If you’ve ever dreamed of waking up and walking outside to be greeted by an Italian lifestyle, learning Italian is a must if you want to feel integrated and experience how Italians live. When you make friends or are able to participate comfortably in community events, you’ll find yourself behaving, speaking, and eating like an Italian. If you’re interested in researching how to move to Italy, here is a great place to start.

Why Italian?

From the Italian American Committee on Education

  • A knowledge of Italian is important for people in business, the arts, technology and many professions. It also is useful for high school and university students planning careers in art,fashion, history, music, linguistics, education and international relations.
  • Students preparing for the SATs who have studied Italian tend to score higher on vocabulary and grammar. The reason is simple: Italian developed from Latin and an estimated 60 percent of the English vocabulary also comes from Latin.
  • Italian is the 4th foreign language most spoken in U.S. homes, according to the U.S. Census Bureau. It also is spoken in Switzerland, parts of Africa, the Balkans, and the island of Malta.
  • Italy is one of the top five economies and is a leading member of the G8 Group of the wealthiest democracies in the world.
  • An estimated 7,500 American companies do business with Italy, and more than 1,000 U.S. firms have offices in Italy including IBM, General Electric, Motorola, Citibank and Price Waterhouse.
  • Italy is a world leader in machine tool manufacturing, with advanced technologies in robotics, electro mechanical machinery, shipbuilding, space engineering, construction machinery, and transportation equipment. Many of these firms have offices in the United States.
  • Italy's economy is changing: state-owned companies are becoming publicly held, opening up the Italian market to American investment.
  • Italy is a world leader in the culinary arts, interior design, fashion, graphic design, furniture design, etc.

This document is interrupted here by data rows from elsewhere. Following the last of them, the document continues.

# Learned estimates of DFT results for materials that may not exist (not simulated directly)

[ML-r2SCAN+rVV10] S2Se12Si7 (I-4), (101)-oriented surface, from the bulk band edges: ionization potential = 6.4 eV
[ML-r2SCAN with HSE06 band edges] Al2FK5O13Si4 (P21/m), S on the F site (remark: further charges may be stable): trap level Et − Ev (0/-1) = 2.6 eV
[ML-r2SCAN+rVV10] CuCoS2 (R3m): isotope-pure κph at T = 300 K, averaged over directions (BTE, r2SCAN) = 14 W m-1 K-1
[ML-r²SCAN] HfGe2 on β-Ga2O3(001): interface energy per unit area = -1.3 J/m^2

# Machine-learning estimates for materials that may not exist (not first-principles results)

compound	space group	case	method	remark	result
NaLi₃BaB₆O₁₂	R-3, #148	-	ML-r²SCAN	-	predicted band gap Eg 5.74 eV
La₂MnGa₂ intermetallic	C2/m, #12	-	ML-r²SCAN	-	ΔEf -0.52 eV/atom
SrMnAuP	P4/nmm	(001) surface	ML-r²SCAN	-	surface formation energy 0.72 J/m2
Hf2OsZn	Fm-3m	Os and Hf on each other's sites, charge: 0	ML-r²SCAN	-	total energy change on exchanging the positions of two nearby atoms 3.21 eV
YTmTe₄H	Fmm2, #42	-	ML-HSE	4f levels left out	predicted band gap Eg 0.00 eV
CoAl (110)–rock salt-structured BaO (001) interface	-	-	ML-r²SCAN+rVV10 with HSE06 band edges	-	n-type Schottky barrier height 1.83 eV
Al0.25Ga0.75As0.75P0.25/InAs0.5625P0.4375 on GaP(001)	-	-	ML-HSE06 + spin-orbit coupling	this method failed a lab check	Ec(InAs₀.₅₆₂₅P₀.₄₃₇₅) - Ec(Al₀.₂₅Ga₀.₇₅As₀.₇₅P₀.₂₅) -0.72 eV
Ba₂BiSbO₆ (11-20)/NiPS₃ (001) interface	-	-	ML-r²SCAN+rVV10 with HSE06 band edges	-	Ev(Ba₂BiSbO₆) - Ev(NiPS₃) 1.00 eV
RhTi on amorphous HfO2 with 4.5 O/nm² between them	-	-	ML-r²SCAN	a learned potential made the glass	work of separation with slabs frozen at the interface geometry 3.78 J/m2
Na7O2(PO4)	Cm	(112) surface, from the bulk band edges	ML-HSE	-	E_vac − E_VBM 3.52 eV
amorphous Fe53Mg32Hf15 oxide	-	-	ML-r²SCAN	a learned potential made the glass	DC dielectric constant 14.6
R-3m PtCoO2(11-20) on R-3m KErS2(0001)	-	-	ML-r²SCAN+rVV10 with HSE06 band edges	this method failed a lab check; 4f levels left out	n-type Schottky barrier height 2.94 eV
TiN (001)–orthorhombic perovskite-structured CaTiO₃ (001) interface	-	-	ML-r²SCAN+rVV10	this method failed a lab check	work of separation W_sep 1.40 J/m2
La3Ti2Si3Ge5	Cc	-	ML-r²SCAN	-	ωp 2.04 eV
Ag2NiF4	Pbam	-	ML-r²SCAN+rVV10	-	ΔEf -1.65 eV/atom
Ba₂TaN₃ (barium tantalum nitride)	C2/c, #15	-	ML-HSE	-	predicted band gap Eg 3.12 eV
Zr₄Ga₅ intermetallic	I4/mmm, #139	(001) slab	ML-r²SCAN	-	workfunction 3.81 eV
CaWN₂ (calcium tungsten nitride)	P6₃/mmc, #194	-	ML-r²SCAN, quasi-harmonic to first order	-	mean linear thermal expansion coefficient at room temperature from r2SCAN 5.8 ppm/°C
Ni₆Sb₃Te₃P₅S₂	P4/nmm, #129	-	ML-r²SCAN+rVV10	-	elastic shear modulus 31.5 GPa
monolayer BiOCl on Ti2CCl2	-	-	ML-r²SCAN+rVV10	-	unrelaxed interfacial cleavage energy 0.22 J/m2
Gd₂AlZn₆ intermetallic	I4mm, #107	-	ML-r²SCAN	-	compression modulus 80 GPa
Ba₃La₂Y₄S₁₂ (barium lanthanum yttrium sulfide)	Pnma, #62	-	ML-HSE	-	predicted band gap Eg 2.47 eV
M-LiTa₃O₈	-	tungsten on the tantalum site (W_Ta)	ML-r²SCAN with HSE06 band edges	further charges may be stable	(0/+) CTL above the VBM 3.89 eV
Bi₂₅GaO₃₉ (bismuth gallium oxide)	P1, #1	nitrogen on the oxygen site (N_O)	ML-r²SCAN with HSE06 band edges	further charges may be stable	(0/+) CTL above the VBM 0.57 eV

{"formula": "K3Au3Tl2", "sg": "Cmcm", "xc": "ML-DFT-r2SCAN", "plasma frequency [eV]": 2.30}
{"formula": "amorphous SiO2/HfO2 with a mixed-oxide dipole layer (75% Th, 25% Sc)", "xc": "ML-DFT-r2SCAN", "remark": "a learned potential made the glass; this method failed a lab check; the HfO2 is largely crystalline", "threshold shift [V]": -0.336}
{"formula": "BAs(110) [F-43m]/MgAl2O4(100) [Fd-3m] heterojunction", "xc": "ML-r2SCAN+rVV10 with HSE06 band edges", "valence offset (film less substrate) [eV]": 4.46}
{"formula": "NiIn2O5", "sg": "Pnma", "case": "(100) surface", "xc": "ML-RPBE", "adsorption energy of H by RPBE [eV]": -1.99}
{"formula": "CaTe3Tl4", "sg": "P-1", "xc": "ML-r2SCAN+rVV10", "predicted band gap [eV]": 0.88}
{"formula": "C14H9Cl2NO", "sg": "P21", "case": "temp. 300 K", "xc": "ML-DFT-r2SCAN", "isotopically pure lattice thermal conductivity [W/(m K)]": 1.39}
{"formula": "AlLu", "sg": "R-3m", "case": "V_Lu^{×} defect, Lu-rich", "xc": "ML-DFT-r2SCAN", "formation energy [eV]": 2.08}
{"formula": "amorphous SiO2/HfO2 with a mixed-oxide dipole layer (75% Be, 25% Bi)", "xc": "ML-DFT-r2SCAN", "remark": "a learned potential made the glass; this method failed a lab check; the HfO2 is largely crystalline", "threshold shift [V]": -0.178}
{"formula": "NaHS4", "sg": "P-1", "case": "(101) surface, from the bulk band edges", "xc": "ML-DFT-HSE06", "ionization potential [eV]": 5.76}
{"formula": "Zr3La in contact with amorphous Al2O3", "xc": "ML-DFT-r2SCAN", "remark": "a learned potential made the glass", "unrelaxed work of separation [J/m²]": 2.90}
{"formula": "crystalline LuZrN2 in contact with amorphous HfO2", "xc": "ML-DFT-r2SCAN", "remark": "a learned potential made the glass", "unrelaxed work of separation [J/m²]": 2.38}
{"formula": "(100) AgBiBr6Fr2 surface", "sg": "Fm-3m", "xc": "ML-r2SCAN+rVV10", "surface energy [J/m2]": 0.27}
{"formula": "AgGe2InSe6", "sg": "Cc", "xc": "ML-HSEsol", "static dielectric constant": 9.4}
{"formula": "crystalline Nb3HfN4 on amorphous HfSiO4", "xc": "ML-DFT-r2SCAN", "remark": "a learned potential made the glass", "unrelaxed work of separation [J/m²]": 0.78}
{"formula": "(021) BrF10I4O3Rb surface", "sg": "Pbca", "xc": "ML-r2SCAN+rVV10", "surface energy [J/m2]": 0.22}
{"formula": "amorphous Si27.5Li6.7Y3O62.8", "xc": "ML-r2SCAN with HSE06's shift", "remark": "a learned potential made the glass; this method failed a lab check", "predicted Tauc gap [eV]": 6.80}
{"formula": "CdRh in contact with amorphous HfO2", "xc": "ML-DFT-r2SCAN", "remark": "a learned potential made the glass; this method failed a lab check", "effective work function [eV]": 4.01}
{"formula": "Ga2O3 (gallia)", "sg": "C2/m", "case": "Cl_O defect", "xc": "ML-DD-RSH-CAM", "remark": "further charges may be stable", "transition level above valence band (+1/0) [eV]": 5.59}
{"formula": "amorphous FeSiB (atomic ratio Fe:Si:B = 75:8:17)", "xc": "ML-DFT-r2SCAN", "remark": "a learned potential made the glass", "formation energy [eV/atom]": -0.01}
{"formula": "BaNi2O7Si2", "sg": "Pmn21", "xc": "ML-DFT-r2SCAN", "electronic permittivity by r2SCAN": 3.26}
{"formula": "Au2Ba", "sg": "Fd-3m", "case": "(310) surface", "xc": "ML-DFT-r2SCAN", "work function [eV]": 2.54}
{"formula": "CoSi2(110)–1L-BiOBr interface", "xc": "ML-r2SCAN+rVV10 with HSE06 band edges", "remark": "this method failed a lab check", "electron barrier [eV]": -0.16}
{"formula": "Ir3LaP", "sg": "I4mm", "xc": "ML-DFT-r2SCAN", "plasma energy in r2SCAN [eV]": 3.51}
{"formula": "AlSb0.0625As0.9375/Al0.5Ga0.5As0.8125Sb0.1875 heterojunction grown on GaAs(001)", "xc": "ML-HSE06 with spin–orbit coupling", "remark": "this method failed a lab check", "hole barrier from the first layer into the second [eV]": -0.47}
ML-r²SCAN predicts that Zn15SrS16 (space group Pmn21) (remark: without LO-TO splitting) has a highest zone-center phonon frequency of 360 cm-1.
ML-HSE06 with spin–orbit coupling predicts that the Hg0.375Cd0.1875Mg0.4375Se/AlxGa1−xSb (x = 0.0625) heterojunction on GaSb(110) (remark: this method failed a lab check) has an electron barrier from the first layer into the second of 0.71 eV.
ML-r2SCAN+rVV10 predicts that Sm3MnGaS7 (space group P3221) (at 300 K) has an isotopically pure lattice thermal conductivity of 1.64 W/(m K).
ML-r²SCAN predicts that TaRu on 3C-SiC(110) has an interface energy of 1.37 J/m².
ML-r²SCAN gives Br in hcp Co at 900 K a free energy of segregation to grain boundaries of -1.08 eV.
ML-HSE06+D3 predicts that Ag5I2Br3 (space group Cmcm) has an estimated band gap of 2.21 eV.
ML-r²SCAN predicts that Va_{Ga}^× in GaBa2RbSe4 (space group Pnma) (Ga-rich) has a formation energy of 3.92 eV.
ML-r²SCAN gives a pair of Ru_Sr and Sr_Ru antisite defects in tetragonal perovskite RuSrO3 (space group I4/mcm) (charge: 0) an energy to exchange two nearby atoms of 5.53 eV.
ML-r²SCAN gives the a-Al2O3–crystalline Hf3MoN4 interface (remark: a learned potential made the glass; this method failed a lab check) an effective work function of 4.98 eV.
ML-r2SCAN and HSE06 predicts that Fe2CrCa2SeS2O3 (space group Cmc21) has a static dielectric constant of 12.6.
ML-r²SCAN predicts that Va_{Sb}^× in Ir4GeSb3 (space group R3) (Sb-rich) has a formation energy of 1.76 eV.
ML-r²SCAN predicts that the (001) surface of Sr3B2O6 (space group I4/mmm) (from the bulk band edges) has an ionization energy of 4.27 eV.
ML-r²SCAN predicts that amorphous SiO2/HfO2 with an oxide layer of 50% Ag and 50% P (remark: a learned potential made the glass; this method failed a lab check; the HfO2 is largely crystalline) has a threshold shift of -0.855 V.
ML-r2SCAN+rVV10 predicts that I-42m Cu2CdSnTe4(001) on I4/mmm Sr3Ti2O7(001) (remark: this method failed a lab check) has a work of separation of 0.59 J/m².
ML-r²SCAN gives amorphous La95Ni5 oxide (remark: a learned potential made the glass) a static dielectric constant of 26.5.
ML-r2SCAN+U predicts that SnV5KO12 (space group Cmcm) has a shear modulus of 30.4 GPa.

{"compound": "AmSe2Cl2", "space_group": "C2/m", "method": "ML-HSE06", "predicted E_gap [eV]": 0.4}
{"compound": "DyAgAl", "space_group": "P6_3/mmc", "method": "ML-r2SCAN", "bulk elastic modulus [GPa]": 79}
{"compound": "Ag3InAl2Se6", "space_group": "I-4", "system": "Se vacancy defect", "method": "ML-r2SCAN+rVV10 with HSE06 band edges", "remark": "further charges may be stable", "(0/-) charge transition level above the VBM [eV]": 1.7}
{"compound": "Bi2Mg10Te7", "space_group": "P2_1", "system": "(100) slab", "method": "ML-r2SCAN+rVV10", "ionization energy [eV]": 5.4}
{"compound": "R-3m RbYS2(10-14) on Pm-3m BaSnO3(100)", "method": "ML-r2SCAN+rVV10 with HSE06 band edges", "E_v(RbYS2) - E_v(BaSnO3) [eV]": 1.7}
{"compound": "Zr8InCu2RhS16", "space_group": "Pbcn", "method": "ML-r2SCAN", "remark": "without LO-TO splitting", "highest Γ-point phonon frequency [1/cm]": 383}
{"compound": "KLi3Ge2I8", "space_group": "P21/c", "method": "ML-r2SCAN+rVV10", "hole effective mass [mₑ]": 1.4}
{"compound": "K3RbFe6Co2Se8", "space_group": "P-1", "system": "Co migration by the vacancy mechanism, charge: 1, path: the easiest", "method": "ML-r2SCAN+rVV10 on a learned potential's paths", "migration energy barrier [eV]": 1.2}
{"compound": "Zn0.6875Mg0.3125O/Ga0.0625Al0.9375N heterojunction, (0001) orientation, at the in-plane lattice constant of Al0.1875Ga0.8125N", "method": "ML-HSE06 + SOC", "remark": "this method failed a lab check", "E_v(Mg0.3125Zn0.6875O) - E_v(Al0.9375Ga0.0625N) [eV]": 0.4}
{"compound": "Pr7Co6Al7", "space_group": "P4/mbm", "method": "ML-r2SCAN", "plasma frequency [eV]": 1.7}
{"compound": "amorphous Mg26As26Te48", "method": "ML-r2SCAN with HSE06's shift", "remark": "a learned potential made the glass; this method failed a lab check", "predicted E_Tauc [eV]": 1.3}
{"compound": "Al10Zn26Ni4Pd3", "space_group": "P3", "method": "ML-r2SCAN", "E_f [eV/atom]": -0.2}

Those planning careers in such fields benefit greatly from knowing Italian.
  • Italy has long been a magnet for the tourism industry: in the Jubilee Year 2000, Rome alone hosted over 30 million visitors.
  • Young Americans who want to become physicians, dentists, and veterinarians, but who cannot afford the tuition at American schools, can study at Italian universities for a fraction of the cost. Their degrees are valid in the U.S.
  • Art historians need Italian. According to UNESCO (the cultural and educational agency of the United Nations), over 60 percent of the world's art treasures are found in Italy.